I’ve started to explore the Red programming language (based on Rebol) as an alternative to Python for some text-processing applications.
Red contains its own text-processing dialect called Parse. It’s rather fascinating as it does away with regex, and instead offers a rules-based method for searching text. I’m still exploring the basics. In this short article, I’ll summarise some of my understanding.
To follow along, you’ll need to install Red, which comes with its own REPL and compiler all built into one convenient exe for Windows, Mac or Linux.
Simple search and replace
Open up the REPL, and specify a string simply by typing the variable name followed by a colon, then the string in quotes.
s: "this is a great day"
upon pressing enter, the REPL will echo the string
== "this is a great day"
To search for “great” and replace it with “fantastic” use the parse keyword:
parse s [to "great" change "great" "fantastic"]

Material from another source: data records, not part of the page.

Simulation summary

| Crystal | Space group | Theory | RPA mass density [g/cm³] |
|---|---|---|---|
| Ca₃MoO₆ | R3̄, rhombohedral | derived from the RPA on the volume (on r2SCAN's orbitals) | 3.75 |
| Ta₂NiH₃ | Pna2₁, orthorhombic | derived from the RPA on the volume (on r2SCAN's orbitals) | 13.35 |
| Li2MgHfO4 | I-4m2 | derived from the RPA on the volume (on r2SCAN's orbitals) | 5.97 |
| CaCo₂AlSi₂ | Cmcm, orthorhombic | derived from the RPA on the volume (on r2SCAN's orbitals) | 4.40 |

According to PBEsol on HSE06 bands+SOC, GaBPSb (P3m1) (-1.5% uniaxial strain along [0001]) has a directionally averaged electron mobility at room temperature of 221.6 cm² V⁻¹ s⁻¹, a longitudinal electron mobility (parallel to stress, 300 K) of 66.45 cm² V⁻¹ s⁻¹, a mean electron mobility transverse to the applied stress at room temperature of 299.1 cm² V⁻¹ s⁻¹, a p-type carrier mobility at room temperature (orientational average) of 1905 cm² V⁻¹ s⁻¹, a hole mobility parallel to the applied stress at room temperature of 813.6 cm² V⁻¹ s⁻¹ and a 300 K mobility of holes averaged over directions perpendicular to the stress of 2450 cm² V⁻¹ s⁻¹.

Computed values

Li₅NBr₂ [Immm, No. 71] | r2SCAN | NN Li–N separation: 1.91 angstrom | NN Li–Br separation: 2.67 angstrom
CrMoSe4 [P-6m2] | r2SCAN+rVV10 | NN Cr–Se separation: 2.47 angstrom | NN Mo–Se separation: 2.53 angstrom
Sc₆NiTe₂ [P6̄2m, No. 189] | r2SCAN | NN Sc–Ni separation: 2.62 angstrom | NN Sc–Te separation: 3.03 angstrom
SrBiSe₂F [P4/nmm, No. 129] | r2SCAN+rVV10 | NN Sr–F separation: 2.49 angstrom | NN Bi–Se separation: 2.62 angstrom
silver oxalate (AgCO₂) [P2₁/c, No. 14] | r2SCAN | NN C–O separation: 1.25 angstrom | NN Ag–O separation: 2.25 angstrom
gadolinium fluorosulfide (GdSF) [P4/nmm, No. 129] | r2SCAN | NN Gd–F separation: 2.48 angstrom | NN Gd–S separation: 2.84 angstrom
SrBe₂N₂ [I4/mcm, No. 140] | r2SCAN | NN Be–N separation: 1.62 angstrom | NN Sr–N separation: 2.81 angstrom
Na₂CdSnS₄ [I4̄, No. 82] | r2SCAN+rVV10 | NN Sn–S separation: 2.40 angstrom | NN Cd–S separation: 2.53 angstrom | NN Na–S separation: 2.71 angstrom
First-principles data

PBEsol + transition-state theory with r2SCAN vibrations gives Al3Ti (I4/mmm) (stoichiometric crystal, D022 structure) (remark: the same calculation in r2SCAN missed its lab check on diffusion in compounds) an in-plane (basal) diffusion activation energy Q of Al at 300 °C (net atomic transport, not tracer) of 3.12 eV, a log10 D of Al (D in cm²/s, net transport, not tracer) at 100 °C, perpendicular to the c axis of -42.9, a log10 D of Al (D in cm²/s, net transport, not tracer) at 300 °C, perpendicular to the c axis of -28.2 and a log10 D of Al (D in cm²/s, net transport, not tracer) at 400 °C, perpendicular to the c axis of -24.2. LAK on r2SCAN geometries predicts that an O atom (bonded to 2 In and 2 Ga; 3.72 Å from the defect) at an O vacancy (charge +2; the missing O was bonded to 2 In, 1 Ga and 1 Zn; nearest metals In at 2.2 Å, Ga at 2.3 Å, In at 2.3 Å, Zn at 2.9 Å and Zn at 3.4 Å) in a-InGaZnO (In:Ga:Zn = 2:1:3) (remark: such values missed their lab check; a learned potential made the glass; includes a lasting rearrangement of the glass) has a C_Q(¹⁷O) of -1.57 MHz. RPBE + transition-state theory with r2SCAN vibrations gives RhAl (Pm-3m) (0.2 at.% excess Rh) (remark: the same calculation in r2SCAN missed its lab check on diffusion in compounds; a lower path may exist) an activation energy for net-transport (not tracer) diffusion of Rh at 300 °C of 2.78 eV, a log10 D_Rh (cm²/s) at 100 °C, net transport, not tracer of -40.4, a log10 D_Rh (cm²/s) at 300 °C, net transport, not tracer of -27.3 and a log10 D_Rh (cm²/s) at 400 °C, net transport, not tracer of -23.6. r2SCAN gives a Ga atom (bonded to 4 O; 3.35 Å from the defect) at an O vacancy (charge 0; the missing O was bonded to 2 Ga and 1 Zn; nearest metals Ga at 1.6 Å, Ga at 1.8 Å, Zn at 2.5 Å, Ga at 3.0 Å and Ga at 3.3 Å) in Ga-Zn-O in the amorphous phase (Ga:Zn at. ratio 5:1) (remark: not checked against measurements; a learned potential made the glass; with the core hole its sign may differ) an initial-state Ga 1s core-level shift (CLS) from the mean Ga binding energy in the defect-free film of 0.13 eV and a Ga 1s BE shift (initial state only, same atom, defective minus pristine) of -0.02 eV.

If you then print the value of s, you’ll see:
>> print s this is a fantastic day
So how does this work?
Firstly, parse is the keyword command to do some parsing. It takes two parameters: the string to evaluate and a block containing rules. Blocks are encapsulated with square brackets. At the start of the parse, the string pointer is at the head of the string.

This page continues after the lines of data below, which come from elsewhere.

compound; space group; case; theory; remark; result
monoclinic La2Lu2N3F3; Pm, #6; +2% equibiaxial strain in (001); DFT (PBEsol); -; "elastic strain energy 5.794 meV per atom; avg. in-plane stress (+ = tension) 3.148 GPa"
In2TeSe; -; free-standing 2D crystal, ε_biax = -1.5% in plane; SevenNet-0 (machine-learned potential); -; "elastic strain energy 3.019 meV per atom; average in-plane stress σ_2D (+ tensile, − compressive) -0.851 N/m"
monoclinic InGaAlP3; Cm, #8; -1% uniaxial strain parallel to [010]; PET-MAD-S 1.6 (machine-learned potential); -; "elastic strain energy 0.777 meV per atom; uniaxial stress (+ tensile, − compressive) -1.116 GPa"
trigonal V3Ti3Al2C4; P3m1, #156; +1.5% shear, axes [0001] and [1-100]; MACE-MPA-0 (machine-learned potential); -; "elastic strain energy 1.058 meV per atom; shear stress σ_s 1.908 GPa"
Li4NiHg2Sn; R3m; +1.6% uniaxial strain along [0001], other dimensions held; PET-OMat-S (machine-learned potential); -; "elastic strain energy 1.029 meV per atom; uniaxial stress (+ tensile, − compressive) 1.187 GPa"
rhombohedral Co2Cu3; R-3m, #166; -3% equibiaxial strain in (0001); MACE-MPA-0 (machine-learned potential); -; "elastic strain energy 27.77 meV per atom; avg. in-plane stress (+ = tension) -14.05 GPa"
hexagonal MnTe (manganese(II) telluride); P6_3/mmc, #194; +1.2% equibiaxial strain in (0001); DFT (PBE); doubtful: it relaxed to a cell whose proportions differ from the given one's by over 8%; "elastic strain energy 1.249 meV per atom; avg. in-plane stress (+ = tension) 0.809 GPa"
monoclinic Sc3AlN4; P2_1/m, #11; -2.4% equibiaxial strain in (001); PET-MAD-S 1.6 (machine-learned potential); -; "elastic strain energy 20.63 meV per atom; avg. in-plane stress (+ = tension) -13.62 GPa"
monoclinic Ag3SnP7; P2_1/m, #11; +1% equibiaxial strain in (001); PET-MAD-S 1.6 (machine-learned potential); -; "elastic strain energy 1.803 meV per atom; avg. in-plane stress (+ = tension) 1.402 GPa"
cubic LaAlO3; Pm-3m; +2.4% biaxial strain in the (111) plane; DFT (PBEsol); -; "elastic strain energy 16.74 meV per atom; avg. in-plane stress (+ = tension) 10.31 GPa"
rutile TiO2; P42/mnm; -1% uniaxial strain along [100]; GFN1-xTB (tight binding); -; "elastic strain energy 0.403 meV per atom; uniaxial stress (+ tensile, − compressive) -1.351 GPa"
Al8P2As3Sb3; P3m1; +1.2% uniaxial strain along [0001]; DFT (PBE); -; "elastic strain energy 1.307 meV per atom; uniaxial stress (+ tensile, − compressive) 1.422 GPa"
CuPt-ordered In2AsSb; -; +1.6% equibiaxial strain in (11-20); DFT-LDA; -; "elastic strain energy 4.762 meV per atom; avg. in-plane stress (+ = tension) 1.526 GPa"
ZrSSe; -; free-standing 2D crystal, ε_biax = +1% in plane; optB86b-vdW; -; "elastic strain energy 1.991 meV per atom; average in-plane stress σ_2D (+ tensile, − compressive) 0.842 N/m"
trigonal W2N (ditungsten nitride); P-31m, #162; -2% equibiaxial strain in (0001); optB88-vdW; doubtful; elastic strain energy 5.537 meV per atom
monoclinic TaWMo2Se8; Cm, #8; +1.5% uniaxial strain parallel to [010]; DFT-LDA; -; "elastic strain energy 2.401 meV per atom; uniaxial stress (+ tensile, − compressive) 2.512 GPa"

Simulation summary

hexagonal CrTaZrC (#187); r²SCAN; volume 14.9 Å³ per atom
Bi5CN4 (I4/m); GGA-PBEsol; calculated band gap 0.00 eV
orthorhombic Ni$_3$Mn$_3$Li$_5$Mg (#44); GGA-PBEsol; net magnetic moment 1.04 μB per atom
orthorhombic Ni$_2$Pt$_2$CoRu$_3$ (#47); GGA-PBEsol; net magnetic moment 0.31 μB per atom
triclinic RbIBr$_6$ (#2); WC; calculated smallest direct gap 1.817 eV
monoclinic PtCo$_2$Ti$_3$Si$_3$ (#8); PET-OMat-S (machine-learned potential) (remark: without LO-TO splitting); highest zone-center phonon frequency 424 cm⁻¹
orthorhombic trizinc dinitride (#69), ε_[001] = -2.4%, uniaxial; GGA-PBEsol (remark: doubtful: it relaxed to a cell whose proportions differ from the given one's by over 8%); volume 11.4 Å³ per atom
Zr4S5Se2Te (P3m1), at 6 GPa; rMGGAC; calculated band gap 0.00 eV
tetragonal niobium(IV) fluoride (#139), +3% (001) biaxial strain; HISS; calculated band gap 0.00 eV
Ta3Ni (Pm-3n), on the lattice of Ta3Pd; r2SCAN+rVV10; net magnetic moment 0.00 μB per atom
rhombohedral GaScY$_2$O$_6$ (#148); SevenNet-l3i5+D3(BJ) (machine-learned potential); volume 12.0 Å³ per atom
cubic AlMnNb$_6$ (#200); r²SCAN; bulk modulus 186 GPa
Cr2BiTe6 (P-31m); SCAN+rVV10; net magnetic moment 0.53 μB per atom
rhombohedral GaCu$_2$AuSc$_4$ (#166); GGA-PBEsol; lowest optical phonon at the zone centre (negative if imaginary) 57.79 cm⁻¹
MnTiVTe4 (Cm); GGA-PBEsol (remark: not the ground state); net magnetic moment 0.64 μB per atom
triclinic CaAsP$_2$ (#2); GGA-PBEsol (remark: doubtful: it relaxed to a cell whose proportions differ from the given one's by over 8%); bulk modulus 55 GPa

- La₃CuSiS₇ [P6₃, hexagonal], (10-10)-oriented surface: DD-RSH-CAM, as a correction to r2SCAN+rVV10 ionisation energy by DD-RSH-CAM 6.32 eV, electron affinity by DD-RSH-CAM 3.30 eV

First-principles data

We ran HSE on tetragonal KAg2PSe4 in #121 and found that its calculated bandgap energy is 1.44 eV.
We ran r²SCAN on a (110)-oriented surface of cubic Fr2NaFeCl6 in #225 (11.0 Å film) and found that its electron affinity (EA) is 5.56 eV.
When rhombohedral Co3Te4 in #166 is calculated with rVV10, the unit-cell parameter a is 3.838 Å and the cell length c is 36.13 Å.
When trigonal Sc3Cu3SeS5 in #157 is calculated with vdW-DF2, the formation energy per atom is -1.40 eV per atom.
formula	space group	system	method	remark	formation enthalpy [eV atom⁻¹]
TiSe2	No. 136	-	RPA@r²SCAN	-	-1.05
InGaF6	R-3	-	DFT-PBEsol	-	-2.57
NTe	No. 63	started as P21/c	r²SCAN+rVV10	doubtful: two programs disagree under rev-vdW-DF2	0.81
Sc2CS	No. 166	-	DFT-r2SCAN	-	-1.59
BaAu	No. 221	-	DFT-r2SCAN	-	-0.78
C10H4Cl2N4Se4	No. 14	-	rVV10	-	0.10
Ru2As3Bi	No. 6	-	DFT-HSE06	doubtful: it includes the strain energy of another functional's geometry	-0.39
Cs2SCl4Br2	I4/mmm	-	DFT (LDA)	-	-1.30
ZrNb3FeN5	No. 44	-	PET-OMat-S (machine-learned potential)	-	-0.92
YScSn6	No. 123	-	DFT (LDA)	doubtful: it includes the strain energy of another functional's geometry	-0.42
HfRh2Cu	No. 123	-	DFT-HSE06	doubtful: it includes the strain energy of another functional's geometry	-0.83
Al6AsSb5	No. 25	-	DFT (LDA)	-	-0.21
Ti3Ir2Cu	No. 164	-	BLYP	doubtful: it includes the strain energy of another functional's geometry	-0.69
FeCo2Ni	P2/m	-	SevenNet-l3i5 (machine-learned potential)	-	-0.02
PbSrCrSnO6	F-43m	-	GAM	-	-1.55
BaNiPb3	No. 107	-	DFT (LDA)	-	-0.37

DFT results

With r2SCAN+D3(BJ), we obtain for Sc4Ga3Si5 (Cm) (remark: doubtful) a mixing energy relative to ScSi₂ and ScGa₂ in the Cmcm structure of 36.43 meV/atom.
Calculated properties

CNH2* dissociation into NH2* and C* on Ru(10-11) / optB88-vdW//rev-vdW-DF2 (remark: not checked against measurements) / reaction energy (each species adsorbed separately) -0.74 eV
ring cleavage of surface-bound cyclo[CH(O)CHCHCHCH] to give the open-chain species CHCHCHCHCHO* on Mo(110) / RPBE//rev-vdW-DF2 (remark: not checked against measurements) / reaction energy (each species adsorbed separately) -0.37 eV
*Ni(CH2CHCH2)(CH2CCH2) → *Ni(CH2CHCH2) + *CH2CCH2 on the Si-terminated (111) facet of NiSi2 / r2SCAN+rVV10//rev-vdW-DF2 (remark: this method puts whole depositions too far uphill) / reaction energy (each species adsorbed separately) -0.70 eV
amorphous SiO2 with 1.4 free OH per nm², etch step (*O)3SiF + HF(g) + HF(g) → (*O)2SiF2 + *OH + HF(g) (HF breaking the Si-O back bond, with a second HF as the proton's relay), at the Si that starts bonded to F at 1.58, O at 1.63, O at 1.63 and O at 1.65 Å, whose 1.65 Å bond breaks, 1.45 nm² cell / r2SCAN+rVV10 (remark: not checked against measurements; one patch of a glass that a learned potential made; one site of one small amorphous model; other bonds change too; the surface is metastable, as it has a lower form) / reaction energy (from the separated reactants to the separated products) -2.12 eV / reaction energy (from the separated reactants to the adsorbed products, before desorption) -2.63 eV / desorption energy of the gaseous product 0.51 eV
the reaction AlH2F* → AlHF* + H* on W(110) / r2SCAN+rVV10//rev-vdW-DF2 (remark: this method puts whole depositions too far uphill) / reaction energy (each species adsorbed separately) -0.21 eV
otherwise clean Si(001)-2×1, reaction C(CH3)3* → H* + CH2C(CH3)2(g) (β-hydride elimination; the group's β H atom goes to a surface Si atom that is two bonds from its site) at the two atoms of one dimer (Si-C(CH3)3 and Si-H), 2.36 nm² cell / RPBE//r2SCAN+rVV10 (remark: not checked against measurements; a state with two lone dangling bonds may have a lower, spin-polarized form) / reaction energy (to the separated products) 0.99 eV / reaction energy (to the adsorbed products, before desorption) 0.78 eV / desorption energy of the gaseous product 0.21 eV
H-transfer step from adsorbed CH3NCH2 to the Rh(111) surface, CH3NCH2* → CH3NCH* + H* / r2SCAN+rVV10//rev-vdW-DF2 (remark: not checked against measurements; the slab's lower magnetic state isn't used) / reaction energy (each species adsorbed separately) -0.37 eV
amorphous Si3N4 film surface with NH2 and NH site densities of 4.3 and 4.3 nm⁻², respectively, reaction N-H* + MoCl5 → N-MoCl4* + HCl at a full inhibitor layer of benzenethiol (bound by PhSH + NH2* → C6H5S* + NH3; 3.4 per nm²), less one molecule per cell,, cell footprint 1.16 nm² / rev-vdW-DF2//r2SCAN+rVV10 (remark: not checked against measurements; its edge-sharing tetrahedra may be unusually reactive; one patch of a glass that a learned potential made; the slab has a lower form) / reaction energy (from the separated reactants to the separated products) -0.94 eV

Rules are executed and evaluated from left to right. So where are the rules? Rules are specified and supplied in a block as parse’s second parameter, as indicated by the coloured regions below:
The first rule (in blue) means ‘advance the pointer until “great” is found, and then put the pointer at the start of the found string’, i.e.:
Then the next rule (in pink) is evaluated. Now, look for a match on “great” which is possible since the pointer is at the start of “great”, and then replace that content with “fantastic”. This gives the result as shown before:
this is a fantastic day
This of course works for contracting a string:
s: "this is a fantastic day" parse s [to "fantastic" change "fantastic" "slack"] print s this is a slack day
Removing or altering a duplicate word
Replacing to to thru performs the same search but changes the pointer position as a result of a match. Consider the following:
s: "this is a greatgreat day" parse s [thru "great" change "great" " and fantastic"] print s this is a great and fantastic day
This works since thru places the pointer after the match, like so:
It can be seen that rules can be chained, so that the following should be possible:
However if you run this, you’ll get the unexpected result of:
this is a great and fantastic day
lacking the change from “day” to “event” because after the second rule is done, the pointer is actually positioned here:
so the last rule matching “day” will fail at that point since the pointer is on the space.
There are two solutions:
parse s [thru "great" change "great" " and fantastic" change " day" " event"]
or the more elegant one:
parse s [thru "great" change "great" " and fantastic" skip change "day" "event"]
where a skip rule is added before the last change request.
which produces the expected result:
this is a great and fantastic event
Skip advances the pointer by one character, so the subsequent rule seeking a change on an immediate match of “day” will succeed and the change can occur.
Some simple find-and-replace examples using Red’s Parse were shown. Admittedly, these have limitations (like only the first match is found in a string) and these examples are probably overkill for parse (i.e. other Red keywords are better suited). These examples simply show the basic rules-based nature of Parse, which makes for readable code and powerful text-processing. I hope to write up some more experiences in the near future.